I hate sitting still, but the pulled tendons around my right ankle don't condone my restless nature. While I have teaching and grading to occupy me, even from bed, the peace of stillness has made me long for more moments of solitude and reflection (and trash tv and gossip magazines lol). I've literally gone within the month from privately bashing where I am in my life--confused by the shifting goals I've aspired to since 2008 and how many seriously ratchet people I've entertained this year-- and sulking about my inability to find a stable space emotionally, professionally and physically to grow to realizing that all of this is in fact a part of my growth and not to worry about what is or isn't there right now. Worry is not conducive to God's plan for me...neither is forcing, plotting, or obsessing over what I can't control. I can control the hours I work and the completion of my research to a point. But everything else, whatever.

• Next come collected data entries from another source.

DFT results

crystal; symmetry; system; theory; remark; ΔH_f [eV/atom]; experimental value
Ti2Sr2P2OF2; I4/mmm; -; DFT-PBEsol; -; -2.46; -
ZnAt2; I-42d; -; r2SCAN+rVV10; doubtful: it includes the strain energy of another functional's geometry; -0.71; -
In2BiSe; P4/mmm; -; DFT-PBEsol; -; -0.19; -
alpha-ThSi2-type LaSi2; I4_1/amd; -; r2SCAN+D3(BJ); -; -0.74; formation enthalpy -183 kJ/mol (298 K)
NiLaGe; P6_3/mmc; -; AM05; doubtful: it includes the strain energy of another functional's geometry; -0.70; -
ZrNiRh2; Pmmm; -; DFT (LDA); doubtful: it includes the strain energy of another functional's geometry; -0.62; -
AlTi2; Cmcm; -; MACE-MPA-0 (machine-learned potential); -; -0.29; -
InCuGe2O6; R3; -; DFT-r2SCAN; -; -1.60; -
PbSnS2; P4/mmm; -; DFT-HSE06; doubtful: it includes the strain energy of another functional's geometry; -0.43; -
CrV2S4Se2; P3m1; -; r2SCAN+rVV10; doubtful; -0.88; -
CuAl2SbSe2; I-4m2; -; PET-MAD-S 1.6 (machine-learned potential); -; -0.53; -
Ni7Fe6Co; P4/mmm; -; DFT-PBEsol; -; -0.04; -
In4GaP5; R-3m; -; DFT-PBEsol; -; -0.02; -
SrAg2Sn3; P6/mmm; -; RPA@r2SCAN; -; -0.19; -
Zr4Pd3Au; Pm; -; DFT-HSE06; -; -0.70; -
Sn3NiRh2La3; P-62m; -; DFT-PBEsol; -; -0.83; -
CuNiBa2As2; P-6m2; -; DFT-PBEsol; -; -0.75; -
CsCuBr2I; I4/mmm; -; DFT-r2SCAN; -; -1.11; -
Ga2CoIr; P4/mmm; -; DFT-r2SCAN; -; -0.35; -
HfMnIrGe; F-43m; -; RPA@r2SCAN; -; -0.47; -
NiV4InSe8; F-43m; -; vdW-DF2; doubtful; -0.60; -
TlSbF6; R-3m; R-3m before relaxation; DFT-r2SCAN; -; -2.50; -
Zr2LaNaO6; R3; -; N12; doubtful: it includes the strain energy of another functional's geometry; -3.16; -
V2Se5; P2_1/m; -; rev-vdW-DF2; -; -0.39; -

KAlTe2 (Pna2_1, orthorhombic) by HSEsol -> calculated E_gap 3.2 eV
Mn3W2Cl12 (Cm, monoclinic) by r2SCAN+U+rVV10 -> calculated E_gap 3.6 eV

Simulation summary

- CoRuCu$_{10}$ in Cm, #8: HSE06 hybrid DFT D(E) averaged from about 0.4 eV below to about 0.4 eV above E$_F$ 0.332 states/eV per atom, spin polarization near E$_F$ -17.92 %, largest local magnetic moment (spin contribution) 2.094 μB
- Zr$_3$NbCu$_2$ in P4/mmm, #123, W$_{Nb}$, 1 in 4: DFT (PBEsol) D(E) averaged from about 0.4 eV below to about 0.4 eV above E$_F$ 1.094 states/eV per atom
- EuAg2Si2 in Fmmm: TASK D(E) averaged from about 0.4 eV below to about 0.4 eV above E$_F$ 1.427 states/eV per atom, spin polarization near E$_F$ 83.63 %, largest local magnetic moment (spin contribution) 6.437 μB
- NiAg$_2$Al$_3$ in P$\bar{6}$m2, #187: DFT-LDA D(E) averaged from about 0.4 eV below to about 0.4 eV above E$_F$ 0.312 states/eV per atom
Simulation summary

| formula | space group | case | method | result |
|---|---|---|---|---|
| Co1 Ir3 | I4/mmm | under uniaxial strain of +1% in the [001] direction | PBEsol | density of states within about 0.2 eV of the Fermi level 1.210 states/eV per atom; mean Fermi velocity 4.272 10⁵ m/s; spin polarisation near the Fermi level 1.09 %; largest spin moment on one atom 0.990 μB; orbital moment of the most magnetic element 0.006 μB; energy relative to the unstrained cell 1.680 meV/atom |
| Ca1 Sr4 Zn1 | P4/mmm | - | HSEsol | elastic constant C33 20.98 GPa; elastic constant C44 9.74 GPa; Poisson's ratio (Hill average) 0.290; longitudinal speed of sound in a polycrystal 2.971 km/s; transverse speed of sound in a polycrystal 1.617 km/s; elastic Debye temperature 152.5 K |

Calculated properties

* LaZrNO$_2$ in I2$_1$2$_1$2$_1$, No. 24: SevenNet-l3i5 (machine-learned potential) volume 15 Å³ per atom
* CaHgBr3 in R3c: PET-MAD-S 1.6 (machine-learned potential) volume 33 Å³ per atom
* Ge2SeTe in P4/mmm, at 2 GPa: r²SCAN change in volume -3.210 %
* Pt$_3$PdZn$_4$ in Pmm2, No. 25: GGA-PBEsol density of states within about 0.2 eV of the Fermi level 0.239 states/eV per atom
* CsCl-type TlI in Pm$\bar{3}$m, No. 221: PW91 (remark: doubtful) hole mass (harmonic mean over directions) 0.510 m_e
* Sn$_3$GeO$_4$ in Cm, No. 8: MACE-MPA-0 (machine-learned potential) (remark: doubtful: it includes the strain energy of another functional's geometry) energy of formation -1.2 eV per atom
* spinel CoNi2O4 in Fd-3m: SevenNet-l3i5 (machine-learned potential) volume 11 Å³ per atom
* Fe$_2$PtPd in Pmm2, No. 25, without spin polarization: GGA-PBEsol density of states within about 0.4 eV of the Fermi level 1.917 states/eV per atom, energy relative to the ferromagnetic start 508.9 meV per Fe atom
* Sc$_2$InBN$_4$ in R$\bar{3}$m, No. 166: GGA-PBEsol lowest optical phonon at the zone centre (negative if imaginary) -514.5 cm⁻¹, mean electronic relative permittivity 10.21, long-wavelength refractive index (mean over directions) 3.195
* WMoS4, sheet: GGA-PBEsol (remark: without LO-TO splitting) top optical phonon 460 cm⁻¹
* Mn$_2$BiCl in P$\bar{6}$m2, No. 187: PBE+rVV10L net moment 0.0 μB per atom
* fcc Au: GGA-PBEsol volume 17 Å³ per atom [measured: volume 16.88 Å³/atom (293 K, diffraction)]
* ZB InP: GW (G0W0@LDA) computed smallest direct gap 0.992 eV [measured: band gap 1.35 eV (300 K)]
* MnPd in R$\bar{3}$m, No. 166: GGA-PBE (remark: not the ground state) volume 15 Å³ per atom [measured: MnPd (P4/mmm): volume 14.84 Å³/atom (diffraction)]
* V$_6$Fe$_4$Al$_2$B in Fd$\bar{3}$m, No. 227: GGA-PBE largest spin moment on one atom 0.000 μB
* Mg$_4$GeSiO$_8$ in P3m1, No. 156, cell parameters taken from Mg$_4$SnSiO$_8$: GGA-PBEsol mean electron mass 0.39 electron masses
Simulation summary

## CrRh$_3$Zn$_2$ (P4/mmm, #123)
r2SCAN results
energy of formation: -0.36 eV per atom

## VMo2 (Cmcm)
r2SCAN results
energy of formation: -0.12 eV per atom

## CoCr$_2$GeO$_6$ (R3, #146)
r2SCAN+U results
energy of formation: -2.02 eV per atom

## LiZrNiGa (F$\bar{4}$3m, #216)
r2SCAN results
energy of formation: -0.55 eV per atom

Calculated properties

formula & symmetry & system & method & mean atomic volume [Å³ per atom] \\
\hline
trigonal BiSb2 & P-3m1 & - & r2SCAN+rVV10 & 32 \\
rhombohedral barium perrhenate & R-3 & - & r²SCAN & 24 \\
monoclinic HfO(ClO2)2 & C2 & nonmagnetic calculation & r²SCAN & 17 \\
tetragonal LiAl3 & I4/mmm & - & r²SCAN & 16 \\
tetragonal K2NaLi2Bi4 & I4/mmm & - & r2SCAN+rVV10 & 28 \\
monoclinic Zr5Os & C2/m & - & r2SCAN+rVV10 & 21 \\
MoSe2 & P31m & - & r2SCAN+rVV10 & 21 \\
monoclinic RbKTeSe2 & Cm & - & HSE & 35 \\
orthorhombic KAg3O2 & Ima2 & - & r²SCAN & 18 \\
LiZn4N3 & P3m1 & - & r²SCAN & 11 \\
tetragonal BaCu6P2 & P4/mmm & - & r²SCAN & 16 \\
tetragonal CaPt3As & I4mm & - & r²SCAN & 18 \\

1. monoclinic ScAu<sub>2</sub>FeO<sub>4</sub> (C2/m), +1% biaxial strain in the (001) plane, other dimensions held: PBE0 calculated band-gap energy 2.10 eV
2. orthorhombic CoAg<sub>2</sub>Cu (Pmm2), +3% biaxial strain in the (001) plane, other dimensions held: GGA-PBEsol average nearest-neighbor distance ⟨d<sub>NN</sub>⟩ 2.659 Å, shortest Co–neighbor distance in the first coordination shell 2.666 Å, longest Co–neighbour distance in the first coordination sphere 2.798 Å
DFT results

Crystal & Case & Theory & Remark & Result \\
\hline
pristine W(110) & reaction phenol → C6H5O* + H* (by C-H scission), 1.13 nm² cell, gas at 10 Pa & transition-state theory on r2SCAN+rVV10 & this method missed its lab check on sticking probabilities; assumes that the H is carried off; with estimated vibrations & log10 of the net rate per site in s⁻¹, ignoring competing reactions (150 °C) 3.4; log10 of the net rate per site in s⁻¹, ignoring competing reactions (250 °C) 4.3; log10 of the net rate per site in s⁻¹, ignoring competing reactions (350 °C) 4.3; log10 of the net rate per site in s⁻¹, ignoring competing reactions (450 °C) 4.3 \\
V_O defect in the interface region of a-HfO$_2$ on a-Al$_2$O$_3$ & 0.9 Å into the amorphous HfO2 from interface 1, total charge +1, reaction: H in the O vacancy → the vacancy + H on a nearby anion & r2SCAN + harmonic transition-state theory & one path at one site in one model; an end point may not be fully relaxed; only H's modes are counted, with one too many at the saddle; no tunnelling; not checked against measurements & kinetic isotope effect on the forward rate, hydrogen over deuterium (at 125 °C) 0.8; kinetic isotope effect on the forward rate, hydrogen over deuterium (at 400 °C) 0.9; kinetic isotope effect on the reverse rate, hydrogen over deuterium (at 125 °C) 1.6; kinetic isotope effect on the reverse rate, hydrogen over deuterium (at 400 °C) 1.3 \\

With HSE06, we obtain for Nb on Ti's site in Ba3Ti2O7 (space group Fmm2) (remark: further charges may be stable) a transition level above valence band (+1/0) of 3.52 eV and a transition level below conduction band (+1/0) of 0.35 eV.
Calculations on Li on Sr's site in Ba2SrTeO6 (space group R-3) with r²SCAN with HSE06 band edges yield a transition level above valence band (0/-1) of 1.05 eV and a transition level below conduction band (0/-1) of 4.23 eV.
With r2SCAN, we obtain for Zn_Ga–Ti_Ga in monoclinic Ga2O3 a transition level above valence band (+2/+1) of -0.35 eV, a transition level above valence band (+1/0) of 0.00 eV and a transition level above valence band (0/-1) of 3.50 eV.
Calculations on a substitutional samarium impurity at the silver site in AuAg3Se2 (space group I4132) with DD-RSH-CAM (remark: further charges may be stable; 4f levels left out) yield a transition level above valence band (+2/+1) of 0.91 eV, a transition level below conduction band (+2/+1) of 0.03 eV, a transition level above valence band (+1/0) of 0.94 eV and a transition level below conduction band (+1/0) of 0.00 eV.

DFT results

r2SCAN with spin–orbit coupling predicts that electrons in the conduction band of orthorhombic BaThBr6 [Pmma] (remark: The electrons are so heavy that they may hop rather than move in bands, which the calculation assumes) has a Seebeck coefficient α for a doping density of 1e+18/cm³ at 600 K of -781 μV K⁻¹, a Seebeck coefficient α for a doping density of 1e+19/cm³ at 600 K of -583 μV K⁻¹, a Seebeck coefficient α for a doping density of 1e+20/cm³ at 600 K of -385 μV K⁻¹ and a Seebeck coefficient α for a doping density of 1e+21/cm³ at 600 K of -187 μV K⁻¹. r²SCAN gives NaSr3BiO6 [R-3c] a wavenumber of the most intense infrared band of 523 cm^-1, an infrared intensity I_IR of the strongest IR-active phonon of 1016 km/mol, a total IR intensity of 6236 km/mol and a highest infrared-active longitudinal optical mode frequency of 594 cm^-1. r2SCAN with spin–orbit coupling predicts that electrons in Ca2ZrTiSi2O10 [P-1] (remark: The electrons are so heavy that they may hop rather than move in bands, which the calculation assumes) has a Seebeck coefficient α for a doping density of 1e+18/cm³ at room temperature of -756 μV K⁻¹, a Seebeck coefficient α for a doping density of 1e+19/cm³ at room temperature of -558 μV K⁻¹, a Seebeck coefficient α for a doping density of 1e+20/cm³ at room temperature of -358 μV K⁻¹ and a Seebeck coefficient α for a doping density of 1e+21/cm³ at room temperature of -153 μV K⁻¹. r²SCAN predicts that tetragonal YAgSe2 [P-42_1m] (remark: signs depend on the cell's orientation) has a r41^el of 0.23 pm/V and a r63^el of 0.21 pm/V. r²SCAN gives orthorhombic HfSnO4 [Cmmm] (temperature: 600 K) a median heat-carrier MFP of 31 nm, a median v_g of heat-carrying phonons of 3.4 km s⁻¹ and a median τ_ph (heat carriers) of 8.0 ps. r2SCAN with spin–orbit coupling gives free holes in monoclinic magnesium molybdate [C2/c] a maximum S²σ/τ at room temperature of 8.9 ×10¹⁰ W/(m K² s), a maximum S²σ/τ at 600 K of 16 ×10¹⁰ W/(m K² s) and a maximum S²σ/τ at 900 K of 23 ×10¹⁰ W/(m K² s). r2SCAN with spin–orbit coupling predicts that free holes in tetragonal MgCdSn2As4 [I-4] (remark: The undoped crystal's own electrons and holes change the coefficient by 10 μV/K or more up to 10¹⁸ per cm³ at 600 K and up to 10¹⁹ at 900 K, and the second set's often at heavier doping and lower temperature too. Those values, of which some even have their sign reversed, hang on the gap, and on giving electrons and holes the same relaxation time. r2SCAN usually makes a gap too narrow. HSE06 gives these bands a gap of 0.80 eV) has a Seebeck coefficient α for a doping density of 1e+18/cm³ at 600 K of 550 μV K⁻¹, a Seebeck coefficient α for a doping density of 1e+19/cm³ at 600 K of 387 μV K⁻¹, a Seebeck coefficient α for a doping density of 1e+20/cm³ at 600 K of 210 μV K⁻¹ and a Seebeck coefficient α for a doping density of 1e+21/cm³ at 600 K of 88 μV K⁻¹. r²SCAN predicts that monoclinic Na(N2H4)2(BH4) [Cc] (remark: without LO-TO splitting) has a top zone-centre optical mode of 3499 cm^-1.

Computed values

Within r²SCAN, NbV₂Rh (Ama2) is found to have a spectral extent of optical hyperbolicity of 0.00 eV and a ⟨ε2^inter⟩ (800–2500 nm) of 71.
CaIrB (P6̄m2) was studied in r²SCAN, where its spectral extent of optical hyperbolicity equals 0.37 eV and its ⟨ε2^inter⟩ (800–2500 nm) equals 16.
La3BiTe2 (P-3m1) was studied in r2SCAN+rVV10, where its spectral extent of optical hyperbolicity equals 0.00 eV and its ⟨ε2^inter⟩ (800–2500 nm) equals 3.4.
Within r²SCAN, Ca₃Pd₃Ga₂ (Cmcm) is found to have a spectral extent of optical hyperbolicity of 0.00 eV and a ⟨ε2^inter⟩ (800–2500 nm) of 43.
Within r²SCAN, AgGaAl (P3m1) is found to have a spectral extent of optical hyperbolicity of 0.00 eV and a ⟨ε2^inter⟩ (800–2500 nm) of 72.
Within r²SCAN, Ca₂Ag₃Ge₂ (C2/m) is found to have a spectral extent of optical hyperbolicity of 0.00 eV and a ⟨ε2^inter⟩ (800–2500 nm) of 30.
Within r²SCAN, B19′ ZrCu is found to have a spectral extent of optical hyperbolicity of 0.00 eV and a ⟨ε2^inter⟩ (800–2500 nm) of 49.
Within r²SCAN, Cu₆ZnGe (P6̄m2) is found to have a spectral extent of optical hyperbolicity of 0.00 eV and a ⟨ε2^inter⟩ (800–2500 nm) of 47.
In₃Ga₄Sn₂ (P1̄) was studied in r²SCAN, where its spectral extent of optical hyperbolicity equals 0.00 eV and its ⟨ε2^inter⟩ (800–2500 nm) equals 92.
Y3Zn2Ga7 (Cmmm) was studied in r²SCAN, where its spectral extent of optical hyperbolicity equals 0.00 eV and its ⟨ε2^inter⟩ (800–2500 nm) equals 37.
CaPt₂AlSn (P4/nmm) was studied in r²SCAN, where its spectral extent of optical hyperbolicity equals 0.00 eV and its ⟨ε2^inter⟩ (800–2500 nm) equals 39.
LaAgZn₂ (Pnma) was studied in r²SCAN, where its spectral extent of optical hyperbolicity equals 0.00 eV and its ⟨ε2^inter⟩ (800–2500 nm) equals 45.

Calculated properties

We ran HSE12s on Ag$_{Cd}$ in CdGeN$_2$ (I$\bar{4}$2d) (10% Ag) and found that its theoretical energy gap between occupied and unoccupied states is 1.191 eV, its net spin magnetisation per cell is 1 μB and its max. atomic spin moment m$_s$ is 0.336 μB. When Si$_{i}$ (q = 0) in Ge$_5$Si (R32) (48-atom cell) is calculated with DFT-LDA, the theoretical energy gap between occupied and unoccupied states is 0.000 eV. We ran r2SCAN meta-GGA on Se substituting for Sb (site 1 of 5) in InGa5AsSb5 (P3m1) (1 in 20) and found that its theoretical energy gap between occupied and unoccupied states is 0.000 eV. When Pd$_{Ge}$ in As$_2$Ge$_2$Te$_5$ (P$\bar{3}$m1) (25% Pd) is calculated with HSE06 hybrid DFT, the theoretical energy gap between occupied and unoccupied states is 0.000 eV. We ran r2SCAN meta-GGA on Bi$_{Mn}$ in Cl$_6$CsLaMn (P312) (1 in 6) (remark: doubtful: the run may have ended in a false, metastable or unconverged electronic or spin state) and found that its theoretical energy gap between occupied and unoccupied states is 0.000 eV. We ran PBEsol+D3(BJ) on Br$_2$Ga$_{21}$In$_3$S$_{12}$Te$_{10}$ (P3) (far pair) and found that its theoretical energy gap between occupied and unoccupied states is 0.000 eV. We ran DFT (PBEsol) on Ru$_{Ge}$ in Bi$_2$Ge$_3$O$_9$ (P6$_3$/m) (1 in 6) and found that its theoretical energy gap between occupied and unoccupied states is 0.857 eV. When As$_3$In$_8$P$_2$Sb$_3$ (Cm) is calculated with r2SCANh, the theoretical energy gap between occupied and unoccupied states is 0.163 eV. When HgO$_3$Zn$_2$ (Fdd2) is calculated with PBEsol0, the theoretical energy gap between occupied and unoccupied states is 1.440 eV. We ran HSE06 hybrid DFT on In$_{As}$ (q = 0) (site 3 of 3) in As$_3$Ga$_2$In$_4$Sb$_3$ (P1) (36-atom cell) and found that its theoretical energy gap between occupied and unoccupied states is 0.000 eV. We ran HSE06 hybrid DFT on V$_{Sn}$ (q = 0) (site 1 of 2) in ordered Sn$_{0.2}$Ge$_{0.4}$Si$_{0.4}$ (Imm2) (30-atom cell) and found that its theoretical energy gap between occupied and unoccupied states is 0.000 eV. We ran r2SCAN0 on Bi$_{Te}$ (next to 4 Hg) in Hg$_4$Se$_3$Te$_3$Zn$_2$ (Pm) (1 in 6) and found that its theoretical energy gap between occupied and unoccupied states is 0.000 eV. When Te$_{Sn}$ (q = 0) (site 3 of 3) in CdPb$_3$Sn$_3$Te$_7$ (P1) (28-atom cell) is calculated with DFT (PBEsol), the theoretical energy gap between occupied and unoccupied states is 0.123 eV. When Li$_{i}$ (q = 0) in CsF$_6$RbTe (P3) (27-atom cell) is calculated with DD-RSH-CAM, the theoretical energy gap between occupied and unoccupied states is 4.716 eV, the net spin magnetisation per cell is 1 μB and the max. atomic spin moment m$_s$ is 0.635 μB. We ran vdW-DF2 on Cd$_{Zn}$ (q = 0) in Cd$_3$STe$_3$Zn (R3m) (32-atom cell) and found that its theoretical energy gap between occupied and unoccupied states is 0.091 eV. When Nb$_5$P$_6$Ta (C2) is calculated with r2SCAN+rVV10, the theoretical energy gap between occupied and unoccupied states is 0.000 eV.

Simulation summary

## HfTiLi (P4/nmm, tetragonal)
DFT (PBEsol) results
bulk modulus: 38 GPa

## KSnH (P21/m)
PBEsol+SOC results
bulk modulus: 16 GPa

## SrMoS₄ (I4₁/a, tetragonal)
LDA+U results
bulk modulus: 45 GPa

## NaBiOTe (P4/nmm, tetragonal)
DFT (PBEsol) results
bulk modulus: 56 GPa

## SrCdAsI (R-3m, rhombohedral)
rVV10 results
bulk modulus: 26 GPa

## Pb4SnSe5 (C2/m)
DFT (PBEsol) results
bulk modulus: 54 GPa

## HgZn₅S₅Se (P3m1, trigonal)
DFT (PBEsol) results
bulk modulus: 72 GPa

## TaCoSi (F-43m, cubic)
PET-OMat-S (machine-learned potential) results
bulk modulus: 192 GPa

## TaNb2Mo3 (P4/mmm)
DFT (PBEsol) results
bulk modulus: 238 GPa

## CaScAu₂Ga₂ (P-3m1, trigonal)
PET-OMAD-S (machine-learned potential) results
bulk modulus: 73 GPa

## Hf₁₀ZnCd (I4/mmm, tetragonal)
DFT (PBEsol) results
bulk modulus: 108 GPa

## famatinite-type In₃GaAs₄ (I-42m, tetragonal)
r2SCAN meta-GGA results
bulk modulus: 61 GPa

## ZrNb₃C₄ (Pmmm, orthorhombic)
PET-OMat-S (machine-learned potential) results
bulk modulus: 266 GPa

## Ga₄GeSb₂Te (I-42m, tetragonal)
HISS+SOC results
bulk modulus: 58 GPa

## Au2ZnGeTe4 (I-4)
PET-OMat-S (machine-learned potential) results
bulk modulus: 44 GPa

## Pb₄S₃Se (C2/m, monoclinic)
DFT (PBEsol) results
bulk modulus: 58 GPa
At the PET-OMat-S+D3(BJ) (machine-learned potential) level, HfZr3S3Se5 (Cm) shows a volume of 23.5 Å3/atom.

According to PET-OMAD-S (machine-learned potential), PbGe13Si2 (P3m1, trigonal) has a volume of 23.3 Å3/atom.

According to DFT-PBEsol, Rb2Au6SnGe (R3m, rhombohedral) has a volume of 25.6 Å3/atom.

According to PET-OMAD-S+D3(BJ) (machine-learned potential), δ-GaSe (under uniaxial strain of -1.2% in the [1-100] direction) has a volume of 22.7 Å3/atom. Experimentally, unstrained GaSe (P63mc) has a volume of 24.41 Å³/atom (diffraction).

At the DFT (r2SCAN) level, NiAs-type PtSn (biaxially strained by +2.25% in the (11-20) plane) shows a volume of 20.7 Å3/atom. As measured, unstrained PtSn (P63/mmc) has a volume of 19.91 Å³/atom (diffraction).

According to OFR2, rock salt ScN (Fm-3m, cubic) (biaxially strained by -0.75% in the (110) plane) has a volume of 11.2 Å3/atom. Experimentally, unstrained ScN (Fm-3m) has a volume of 11.39 Å³/atom (diffraction).

According to EAM (force field), FeCo8 (I4/mmm, tetragonal) has a volume of 11.2 Å3/atom.

According to DFT (r2SCAN), CdHg4Se5 (I-4, tetragonal) (biaxially strained by -1.5% in the (001) plane) has a volume of 29.3 Å3/atom.

According to hybrid DFT (HSE06), Pd3Ni3GeSi5 (P4mm, tetragonal) (under uniaxial strain of -3.6% in the [110] direction) has a volume of 12.7 Å3/atom.

According to DFT-PBEsol, BeMg3Te4 (P-4m2, tetragonal) has a volume of 30.3 Å3/atom.

According to DFT-PBEsol, YAl3B2N6 (P3m1, trigonal) (at p = 10 GPa) has a volume of 9.5 Å3/atom.

According to DFT (r2SCAN), Al2NbVO8 (Pmma, orthorhombic) (biaxially strained by +1.2% in the (001) plane) has a volume of 11.6 Å3/atom.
Calculated properties

Compound; Symmetry; Functional; Calculated lowest direct bandgap [eV]
Cd₄Se₃Te; Cm; vdW-DF-cx; 0.258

Calculated properties

1. Ag<sub>2</sub>Cu<sub>2</sub>In(10-11) slab (space group R-3m, no. 166), 10.0 Å film: DFT-PBEsol work function Φ 4.12 eV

In this mindset, I am visiting Amherst this weekend for a brief staycation. My motives for even booking this trip were rooted in my period of uncertainty, but now I am very certain of what my ideal trip will concern and what kind of time I'd like to spend with myself. Home has been great, to say the least, but the peace of solitude is surface-level at best. You won't see me writing this again, but I do miss the peace of Amherst temporarily, and the ability to disappear and pretend to be alone (as Jesus has been a constant companion). While there are folks I love and want to see, do understand that this is my trip and not a group weekend adventure.

I need quiet.
I need peace.
I don't need your drama.
Mine is gone.
I need beer and sunshine and nachos from the High Horse.
I need to write my lit review at Amherst Coffee.
I may need karaoke and a bubbletini.
I need to drive up 116 to see Mt Sugarloaf.
I need to stand alone in the rain at least once while it is overcast this weekend.
I do not want to dance, club or walk miles in heels on a bum ankle.
I will not wear my Crocs or ankle brace to a club.
I need a huge laugh while sober.
I need Vita Nova, but unfortunately my flight leaves at 9 am on Sunday. :(

Now that that's out of the way, I'm looking forward to my trip. And sitting still before the rush comes in September.